Something I discovered a few hours ago, reading the specs: I believe this header should be valid, with the value being interpreted as the weak entity tag ``Super Encoding™``. I wonder how many clients or servers would support it? No idea yet.
I don't know the Rust type system well enough (nor the internal representation of strings), but if strings allow you to reference sub-strings without re-allocating, then you only have one contiguous section in memory for headers that you can "point" to for the values (maybe this is too C-like to be possible in Rust). My recommendation (feel free to ignore it) would be something that supports typed headers as well as arbitrary string headers, because the ability to fall-back to strings will make your library usable in a much broader sense.
I'd need to think about whether that's feasible or not in the overall design. (Locally, it'd work fine, but I don't think I want to be keeping the raw value around once it's validated.)

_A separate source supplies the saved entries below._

Relaxed structures: Ia-3 Y2O3(110) on F-43m SiC(110)

1 cell of Y2O3(110) on 6 of SiC(110), with [1-1-1] along [1-1-4]; the film is strained by +0.7% and +0.7% in the plane and −0.5% along its normal. The learned potential PET-MAD placed the film on the substrate, for up to three pairs of terminations. DFT then relaxed up to 6 Å on each side of the interface, with the rest of the substrate held and the rest of the film rigid, and the same atoms of each slab alone.

The strained slab of Ia-3 Y2O3(110) alone (60 O and 40 Y atoms), relaxed in r2SCAN+rVV10:
100
Lattice="3.0762 8.7007 0 -9.2285 0 0 0 0 30.24" pbc="T T F"
O 0.014 1.057 6.571
Y -5.773 5.368 6.645
O -0.252 8.281 6.608
O 1.257 5.375 6.682
Y 0.792 3.161 6.835
O -3.598 5.775 6.798
Y -2.244 7.506 6.84
O -6.1 3.319 6.912
Y -2.143 1.405 7.005
O -1.322 3.495 6.979
O -6.336 0.101 8.18
Y 0.786 6.871 8.199
O -6.089 6.674 8.323
Y -2.519 4.517 8.443
Y -8.604 0.19 8.507
O -3.531 2.499 8.473
O -1.44 6.575 8.598
O -1.619 0.313 8.845
Y -5.718 2.221 8.787
O -8.056 2.377 8.842
O -1.425 3.479 10.241
O 1.122 5.848 10.219
Y -2.692 7.657 10.201
O -3.548 5.508 10.33
Y -2.671 1.593 10.411
Y -5.759 5.922 10.426
O -6.085 3.705 10.48
O -4.88 0.999 10.577
Y 0.786 3.632 10.644
O -4.859 8.089 10.568
O -1.816 0.203 11.945
Y -2.277 4.697 12.021
O -1.666 6.961 12.023
O -7.827 2.063 12.181
Y -5.56 2.385 12.261
O -3.292 2.709 12.343
Y 0.593 6.736 12.262
Y -8.842 0.074 12.502
O -6.376 6.511 12.501
O -0.073 4.569 12.579
Y -2.684 1.16 13.884
O -5.019 1.069 14.046
O -6.231 3.75 13.961
O -3.158 5.375 13.965
Y 0.796 3.192 14.126
Y -2.284 7.545 14.124
O -4.495 7.967 14.201
O -0.47 1.308 14.289
O 0.051 7.651 14.283
Y -5.356 5.788 14.363
Y -5.36 2.527 15.747
O -0.217 4.471 15.669
O -3.027 2.353 15.752
O -6.622 6.881 15.9
Y -8.636 0.211 15.986
Y -2.484 4.558 15.986
O -7.573 2.241 16.073
Y 0.392 6.59 16.225
O -1.942 6.764 16.224
O -4.751 4.648 16.303
Y 0.389 3.332 17.61
O -5.016 1.47 17.692
O -4.497 7.816 17.684
O -0.472 1.154 17.772
Y -5.764 5.929 17.848
Y -2.682 1.574 17.851
O 0.053 8.048 17.927
O -1.809 3.744 18.008
O 1.264 5.37 18.012
Y -2.283 7.962 18.089
O -4.879 4.559 19.382
Y -8.431 0.355 19.474
O -7.829 2.612 19.468
O -1.68 6.409 19.641
Y -5.565 2.377 19.689
Y 0.583 6.745 19.702
O -6.375 7.072 19.776
Y -2.709 4.418 19.916
O -6.22 0.205 20.039
O -3.304 2.161 19.963
Y -5.792 5.549 21.348
O -0.125 1.067 21.396
O -0.081 8.109 21.444
O 1.138 5.432 21.451
Y 0.764 3.227 21.589
O -6.124 3.296 21.683
O -1.475 3.62 21.695
Y -2.265 7.535 21.674
O -3.548 5.645 21.752
Y -2.364 1.467 21.972
O -6.363 0.186 23.072
O -6.121 6.781 23.104
Y 0.828 6.967 23.135
Y -8.702 0.245 23.305
Y -2.518 4.591 23.283
O -3.682 2.699 23.4
Y -5.858 2.184 23.483
O -1.253 6.319 23.45
O -8.022 2.433 23.612
O -1.622 0.278 23.675

The interface (72 C, 60 O, 72 Si and 40 Y atoms), relaxed in r2SCAN+rVV10:
244
Lattice="3.0762 8.7007 0 -9.2285 0 0 0 0 50.4" pbc="T T F"
C -6.155 1.129 7.303
C -3.079 1.129 7.303
C -0.002 1.129 7.303
C -6.155 5.479 7.303
C -3.079 5.479 7.303
C -0.002 5.479 7.303
Si -7.694 1.952 7.54
Si -4.618 1.952 7.54
Si -1.542 1.952 7.54
Si -4.618 6.303 7.54
Si -1.542 6.303 7.54
Si 1.534 6.303 7.54
Si -6.154 0.003 8.772
Si -3.077 0.003 8.772
Si -0.001 0.003 8.772
C -7.692 3.291 8.81
C -4.616 3.291 8.81
C -1.54 3.291 8.81
Si -6.154 4.353 8.772
Si -3.077 4.353 8.772
Si -0.001 4.353 8.772
C -4.616 7.641 8.81
C -1.54 7.641 8.81
C 1.536 7.641 8.81
C -6.154 1.085 10.354
C -3.078 1.085 10.354
C -0.002 1.085 10.354
Si -7.692 2.173 10.38
Si -4.616 2.173 10.38
Si -1.539 2.173 10.38
C -6.154 5.435 10.354
C -3.078 5.435 10.354
C -0.002 5.435 10.354
Si -4.616 6.523 10.38
Si -1.539 6.523 10.38
Si 1.537 6.523 10.38
Si -6.153 0.003 11.895
Si -3.077 0.003 11.895
Si -0.001 0.003 11.895
C -7.692 3.267 11.899
C -4.616 3.267 11.899
C -1.54 3.267 11.899
Si -6.153 4.353 11.895
Si -3.077 4.353 11.895
Si -0.001 4.353 11.895
C -4.616 7.617 11.899
C -1.54 7.617 11.899
C 1.536 7.617 11.899
C -6.152 1.088 13.433
C -3.076 1.088 13.433
C 0 1.088 13.433
Si -7.69 2.175 13.433
Si -4.614 2.175 13.433
Si -1.538 2.175 13.433
C -6.152 5.438 13.433
C -3.076 5.438 13.433
C 0 5.438 13.433
Si -4.614 6.526 13.433
Si -1.538 6.526 13.433
Si 1.538 6.526 13.433
Si -6.152 0 14.971
Si -3.076 0 14.971
Si 0 0 14.971
C -7.69 3.263 14.971
C -4.614 3.263 14.971
C -1.538 3.263 14.971
Si -6.152 4.35 14.971
Si -3.076 4.35 14.971
Si 0 4.35 14.971
C -4.614 7.613 14.971
C -1.538 7.613 14.971
C 1.538 7.613 14.971
C -6.152 1.088 16.509
C -3.076 1.088 16.509
C 0 1.088 16.509
Si -7.69 2.175 16.509
Si -4.614 2.175 16.509
Si -1.538 2.175 16.509
C -6.152 5.438 16.509
C -3.076 5.438 16.509
C 0 5.438 16.509
Si -4.614 6.526 16.509
Si -1.538 6.526 16.509
Si 1.538 6.526 16.509
Si -6.152 0 18.048
Si -3.076 0 18.048
Si 0 0 18.048
C -7.69 3.263 18.048
C -4.614 3.263 18.048
C -1.538 3.263 18.048
Si -6.152 4.35 18.048
Si -3.076 4.35 18.048
Si 0 4.35 18.048
C -4.614 7.613 18.048
C -1.538 7.613 18.048
C 1.538 7.613 18.048
C -6.147 1.085 19.582
C -3.079 1.091 19.587
C -0.001 1.097 19.583
Si -7.684 2.179 19.59
Si -4.614 2.187 19.59
Si -1.543 2.184 19.594
C -6.15 5.435 19.599
C -3.082 5.443 19.595
C 0.004 5.436 19.586
Si -4.622 6.53 19.596
Si -1.539 6.517 19.584
Si 1.546 6.523 19.584
Si -0.007 0.011 21.117
C -7.669 3.256 21.134
C -4.614 3.265 21.12
C -1.558 3.281 21.13
Si 0.01 4.325 21.102
Si -3.095 4.371 21.149
C -4.629 7.608 21.139
C -1.525 7.583 21.134
C 1.544 7.598 21.116
Si -3.074 8.669 21.089
Si 0.01 8.684 21.1
Si -6.14 4.361 21.161
C -6.115 1.079 22.635
C -0.02 1.169 22.614
C -3.083 1.113 22.66
Si -7.663 2.153 22.687
Si -4.612 2.192 22.681
Si -1.556 2.225 22.711
C 0.038 5.41 22.686
C -3.103 5.468 22.728
Si -1.526 6.458 22.687
Si 1.563 6.509 22.683
C -6.15 5.437 22.755
Si -4.64 6.557 22.753
Si 0.061 4.02 23.928
Si -3.035 8.432 23.872
Si -0.012 8.49 23.921
Si -0.066 0.115 24.103
C -4.618 3.234 24.141
C 1.549 7.689 24.098
C -1.554 3.343 24.233
Si -3.141 4.282 24.216
C -1.505 7.538 24.238
C -4.659 7.783 24.195
C -7.645 3.152 24.256
Si -6.147 4.237 24.277
O -0.242 0.78 25.634
O -6.108 4.875 25.822
O -3.242 4.893 25.816
Y 2.392 7.125 26.247
Y -1.206 5.6 26.264
Y -7.339 0.776 26.354
Y -4.453 3.023 26.548
O -5.219 0.994 26.631
O 0.802 5.823 26.742
O -4.95 7.696 27.197
Y -7.59 4.158 27.803
Y -0.99 1.731 27.924
O -1.943 6.709 27.946
O 1.272 8.325 27.895
O -0.731 3.995 27.958
O -7.912 1.944 28.112
O -3.146 2.175 28.174
Y -4.067 6.057 28.158
Y -4.032 0.031 28.277
O -5.323 4.139 28.29
O 1.363 5.229 29.697
Y -0.968 5.409 29.696
O -5.061 7.305 29.746
O -5.318 1.063 29.854
Y 1.902 7.485 29.938
Y -4.24 3.075 29.973
O -3.176 5.112 30.042
Y -7.529 0.765 30.144
O -0.609 1.004 30.093
O -0.357 7.551 30.227
O -3.188 1.988 31.638
O -0.631 4.343 31.645
Y -4.454 6.205 31.563
O -5.315 4.027 31.725
Y -4.455 0.101 31.801
Y -7.526 4.447 31.805
O -7.867 2.22 31.88
Y -0.974 2.134 32.042
O -6.652 6.617 31.962
O -3.579 8.243 31.966
O -0.507 7.426 33.348
Y -4.044 3.22 33.425
O -3.434 5.484 33.427
O -0.366 0.586 33.585
Y -7.327 0.907 33.665
O -5.059 1.232 33.747
Y -1.174 5.258 33.666
O 1.085 5.034 33.904
Y 1.695 7.297 33.906
O -1.84 3.092 33.983
Y -1.374 8.383 35.288
O -7.999 2.272 35.364
O -4.925 3.898 35.369
O -3.71 8.293 35.45
Y -0.971 1.715 35.529
Y -4.051 6.068 35.527
O -6.262 6.49 35.605
O -1.717 6.173 35.686
O 0.839 8.531 35.693
Y -7.123 4.31 35.767
O -1.984 2.993 37.073
O -4.794 0.876 37.156
Y -7.128 1.05 37.151
O 0.839 5.404 37.304
Y -4.251 3.08 37.39
Y 1.901 7.434 37.39
O -0.111 0.764 37.477
Y -1.375 5.113 37.629
O -3.709 5.286 37.627
O -6.519 3.171 37.707
Y -1.386 1.87 39.012
O -6.247 6.327 39.072
O -3.708 8.669 39.087
Y -4.443 0.097 39.23
Y -7.543 4.44 39.246
O 0.832 8.369 39.168
O -1.713 6.575 39.322
O -3.591 2.288 39.434
O -0.506 3.903 39.409
Y -4.028 6.483 39.453
O -0.34 1.085 40.816
O -6.685 3.028 40.813
Y 2.103 7.527 40.869
O -3.421 4.945 41.056
Y -7.319 0.87 41.156
Y -1.124 5.273 41.216
O 1.119 5.555 41.185
O -5.042 0.653 41.337
Y -4.438 2.947 41.462
O -4.922 7.401 41.474
O -0.56 3.808 42.681
Y -7.539 3.88 42.663
O 1.204 8.242 42.743
Y -0.947 1.701 42.826
Y -4.034 6.018 42.82
O -1.946 6.707 42.865
O -3.193 2.001 42.983
Y -0.835 8.626 43.024
O -7.931 1.73 43.087
O -5.42 4.391 43.056

The strained slab of Ia-3 Y2O3(110) alone (60 O and 40 Y atoms), relaxed in r2SCAN+rVV10:
100
Lattice="3.0762 8.7007 0 -9.2285 0 0 0 0 30.24" pbc="T T F"
O -0.402 1.078 6.628
O -6.668 3.028 6.564
O -3.251 4.688 6.804
Y 2.177 7.656 6.767
Y -7.35 0.991 6.941
O 0.967 5.783 6.857
Y -1.204 5.305 6.968
O -5.148 0.741 7.146
Y -4.562 2.949 7.118
O -5.002 7.472 7.187
Y -7.539 4.122 8.277
O -1.85 6.632 8.491
O -0.633 4.003 8.552
Y -4.059 6.053 8.577
O 1.228 8.288 8.561
Y -1.01 1.759 8.656
O -7.912 1.882 8.846
O -3.214 2.144 8.793
O -5.334 4.186 8.8
Y -4.084 0.018 8.899
O -5.064 7.341 10.204
O 1.351 5.246 10.279
Y -0.972 5.434 10.328
O -5.334 1.074 10.46
Y -4.266 3.107 10.543
O -3.196 5.13 10.599
Y 1.9 7.448 10.557
Y -7.545 0.776 10.77
O -0.64 0.959 10.772
O -0.387 7.53 10.855
O -3.195 2.005 12.227
O -0.637 4.359 12.234
Y -4.461 6.222 12.152
O -5.322 4.043 12.314
Y -4.462 0.118 12.39
Y -7.532 4.464 12.394
O -7.874 2.237 12.469
Y -0.98 2.151 12.631
O -6.659 6.634 12.55
O -3.586 8.26 12.555
O -0.514 7.443 13.937
Y -4.051 3.237 14.013
O -3.441 5.501 14.016
O -0.373 0.603 14.174
Y -7.334 0.924 14.254
O -5.066 1.249 14.336
Y -1.181 5.275 14.255
O 1.079 5.051 14.493
Y 1.689 7.314 14.495
O -1.847 3.109 14.572
Y -1.381 8.4 15.877
O -8.005 2.289 15.953
O -4.932 3.915 15.958
O -3.717 8.309 16.038
Y -0.978 1.731 16.118
Y -4.058 6.085 16.116
O -6.269 6.506 16.194
O -1.723 6.19 16.275
O 0.832 8.548 16.282
Y -7.13 4.327 16.356
O -4.801 0.892 17.745
Y -7.135 1.066 17.739
O -1.991 3.01 17.662
O 0.832 5.421 17.893
Y -4.258 3.097 17.979
Y 1.894 7.451 17.979
O -0.118 0.78 18.065
Y -1.382 5.13 18.218
O -3.716 5.303 18.216
O -6.526 3.187 18.296
Y -1.393 1.886 19.601
O -6.254 6.344 19.66
O -3.715 8.685 19.676
Y -4.45 0.114 19.819
Y -7.55 4.457 19.834
O 0.825 8.385 19.756
O -1.72 6.592 19.91
O -3.598 2.305 20.023
O -0.512 3.919 19.998
Y -4.035 6.5 20.042
O -0.347 1.101 21.405
O -6.692 3.045 21.402
Y 2.096 7.544 21.458
O -3.427 4.962 21.645
Y -7.326 0.887 21.745
Y -1.131 5.29 21.805
O 1.112 5.572 21.774
O -5.049 0.67 21.926
Y -4.445 2.963 22.051
O -4.929 7.418 22.063
O -0.567 3.825 23.27
Y -7.546 3.896 23.252
O 1.197 8.259 23.332
Y -0.954 1.718 23.415
Y -4.041 6.035 23.409
O -1.953 6.724 23.454
O -3.2 2.017 23.571
O -5.426 4.408 23.645
Y -0.842 8.643 23.613
O -7.938 1.747 23.676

Arbitrary string headers are essential. Conversion between the typed header and strings is part of the design (though only partially implemented at present). As for other extension-headers (as they are designated in RFC 2616), that's the header enum variant ExtensionHeader(~str, ~str).
I'm not sure that's the case when it comes to http methods though -- I thought it was, but seeing two pretty high traffic sites, running different "real-world" web servers both give errors on this -- apparently it's an area in which we've already moved a bit away from "be lenient in what you accept; be strict in what you send".
It's been so long since I've played with netcat and HTTP that I can't remember if 'get' vs 'GET' "used to" work or not...
Still, might be something that should be possible to toggle with a flag (case insensitive parsing on/off or something like that).
Might also be useful to keep in mind that there are very real differences between HTTP/1.0 and HTTP/1.1. For browser-facing stuff, 1.1 should be fine these days(?) -- for apis etc, I don't know if "proper" 1.0 support makes sense or not.